I am the person who never sits still. I am constantly overextending myself, working late into the night waking up not only looking like a hot mess but feeling like a hot mess. One of my biggest problems is feeling like I have to have everything done right now. Then there is my constant need to feel productive by being busy. I know someone reading this understands the struggle. I mean even my idea of a rest day includes writing content and recording a new podcast episode. It was not until June of 2021 did the weight finally hit me. After being in a car accident a few months earlier I did the one thing I knew how to do best, stay busy. So in classic Mikita I can handle anything style I took on a new supervisor role at work, in the midst of adapting to my new role I started recording new episodes for my podcast. If that was not enough I scheduled the recordings every evening after for for then next 3 months. Them I signed up for a vendor space for Juneteenth, Oh no I did not stop there I was also asked to be a guest speaker all while finishing my certification. Did I mention that I have two daughters and a husband. Why do we find ourselves constantly adding more to our already busy life. Why is it so hard to hit pause and slow the fuck down and just sit in our emotions for a minute.
The one thing that I did not mention was that after the car accident it left me feeling powerless, voiceless, and broken. I knew that my constant need to be busy was my why of not having to deal with all those emotions.

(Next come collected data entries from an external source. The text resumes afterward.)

First-principles data

At the r2SCAN+rVV10 level, P-4m2 Ga2AsP(100) [zincblende (110)] on F-43m AlAs(110) shows a work of separation per unit area of 2.00 J/m2, a shortest interatomic distance across the interface of 2.38 angstrom and an interface dipole potential step ΔV of 0.124 eV.
According to r2SCAN, Mn₅Ni₈Sn₃ (space group R-3m) has a maximum on-site magnetic moment of 3.82 Bohr magnetons, a magnetisation μ_0M of 1.25 T, a magnitude of the spin polarization at the Fermi level of 34 % and an energy of the lowest non-ferromagnetic order relative to the ferromagnetic state of 10 meV per magnetic atom.
According to r2SCAN+rVV10, WC-type MoP(0001)/cubic CoAl₂O₄(111) (remark: this method failed a lab check: work of separation) has a work of separation per unit area of 1.99 J/m2.
At the r2SCAN+rVV10 with HSE06 band edges level, a cubic GaN(111)B/hexagonal MoSe₂(0001) heterostructure, coincidence cell 2 shows a band offset VBM(film) − VBM(substrate) of -0.254 eV and a band offset CBM(film) − CBM(substrate) of 1.35 eV.
At the r2SCAN+rVV10 level, cubic V₃Sn(100)/rhombohedral MgCN₂(01-12) (remark: this method failed a lab check: work of separation) shows a work of separation per unit area of 1.08 J/m2.
According to r2SCAN+rVV10 with HSE06 band edges, Ima2 Ba2In2O5(100) on I-42d CdSiAs2(101) has a band offset VBM(film) − VBM(substrate) of -0.468 eV and a band offset CBM(film) − CBM(substrate) of 0.258 eV.
According to r2SCAN+rVV10, cubic TaC(100)/cubic K₂SnCl₆(100) (remark: this method failed a lab check: work of separation) has a work of separation per unit area of 0.290 J/m2.
At the r2SCAN+rVV10 level, tetragonal ZrS(001)/orthorhombic YBO₃(100) shows a shortest interatomic distance across the interface of 2.26 angstrom and an interface dipole potential step ΔV of 0.540 eV.
At the r2SCAN+rVV10 level, CsCl-type NdHg(110)/fcc Au(100), coincidence cell 4 shows a work of separation per unit area of 2.63 J/m2, a shortest interatomic distance across the interface of 2.80 angstrom and a contact potential difference V_CPD of -1.66 eV.
At the r2SCAN+rVV10 with HSE06 band edges level, a rhombohedral MgTiO₃(10-14)/cubic GeTe(110) heterostructure shows a band offset VBM(film) − VBM(substrate) of -4.08 eV and a band offset CBM(film) − CBM(substrate) of 0.902 eV.
At the r2SCAN level, Zr₂PbC (space group P6₃/mmc) shows a G-modulus of 76 GPa and a tensile modulus of 190 GPa.
At the r2SCAN+rVV10 with HSE06 band edges level, a hexagonal InGaO₃(0001)/tetragonal YPO₄(100) heterostructure shows a band offset VBM(film) − VBM(substrate) of 0.0700 eV and a band offset CBM(film) − CBM(substrate) of -4.50 eV.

How does the saying go “all good things come to an end” Yep just like the universe said I gave your ass a chance to get it together but since you hard headed let me give you a wake up call. (ring, ring) I got to work one morning and I could feel the anxiety building up my heart felt like it was beating 200 bpm. In that moment I felt all the stress I had been carrying crushing me. The car accident, all the worry, stress, lost, and grief had finally hit me full on and no amount of being busy was going to stop this from happening. I could feel the tears start as I ran to the bathroom to get myself together. For the first time in a very long time I cried big ugly tears. I allowed myself to feel afraid, to feel the loss, to just feel. It was in that moment that I hit pause then I hit the reset button. I gave myself permission heal without judgement.
Why do we as women feel like we have to be so damn strong all the time as if we are really made of Teflon. Not only do have this never let them see you cry mentality we also have this I can do it by myself and anything less is a sign of weakness attitude. Well I no longer subscribe to that I am the first one to speak up for emotional awareness, mental breaks as well as spiritual connection to self. How can you protect yourself while hitting pause. You can hit reset as many times as you need there is no one and done. Check these easy tips:
Don’t hide from your emotions, use your support system they love you they want to be their for you.
Talk to a professional, don’t let the stigma of stop you from taking control of your life.
Get clear about your non negotiables ex No work on Saturday or No work after a certain time
Take one day a week make it extra special that is your day buy yourself flowers take a bubble bath drink a glass of wine get a new pair of sexy PJ’s that make you feel great.
Show yourself some compassion.
Give yourself permission to not be so strong all the time.
Remember you can hit pause, reset or both at the same time. You have the power!